Sagamore Farm made a profound impression on the sport in 2010 when Shared Account won the $2 million Breeders’ Cup Fillies and Mares race. Last year, Monzon finished ninth in the Belmont.

And what of Tiger Walk, the fourth-place finisher in the Wood Memorial? Trained by Ignaco Correas, the dark bay son of Tale of the Cat will have two-time Preakness winner Kent Desormeaux in the saddle.

Tiger Walk will wear blinkers for the first time Saturday, a change Correas hopes will improve the horse’s focus.


The always confident Plank won’t predict a victory, but the other 13 entrants don’t concern him - including Kentucky Derby winner I’ll Have Another.

“We won the Breeders’ Cup two years ago with a 46-1 long shot,’’ Plank said. “Nobody thought that she could do it. But she won. That’s what makes horse racing great - that lottery ticket in your pocket.’’

Hansen out

Juvenile champion Hansen will not run in the Preakness.

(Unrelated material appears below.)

DFT results

[r²SCAN] MgNb6O16 in No. 1, temperature: 300: LTC in the direction of easiest heat flow at room temperature from the phonon Boltzmann equation at the r2SCAN level = 2.55 W/m·K, isotope-pure κph at room temperature, averaged over directions (BTE, r2SCAN) = 2.04 W/m·K, relative weight of four-phonon processes in the scattering of heat-conducting phonons at room temperature (r2SCAN Boltzmann transport) = 10.5 %, phonon MFP at 50% of cumulative κL at room temperature from the Boltzmann transport equation with r2SCAN = 12.4 nm, phononic thermal conductivity κph parallel to the crystallographic a axis at room temperature from the BTE at the r2SCAN level = 2.10 W/m·K, lattice thermal cond. κ_latt ∥ b (T = 300 K, r2SCAN, Boltzmann eq.) = 1.94 W/m·K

The near all-white colt won the Breeders’ Cup Juvenile in November and the Gotham Stakes in March to put him among the favorites at the Kentucky Derby. But Hansen, who had sprinted to the front in his other starts, was caught in traffic and never a factor. He finished ninth.

Bodemeister in

Bodemeister is headed to the Preakness to challenge I’ll Have Another after their memorable finish in the Derby.


Bodemeister set a blistering early pace in the Derby only to be caught in the final 100 yards by I’ll Have Another and finish second, giving owner Ahmed Zayat his third runner-up finish in the race in the last four years. Zayat was on hand Monday to watch Bodemeister to make sure the horse was ready to travel to Baltimore for Saturday’s race.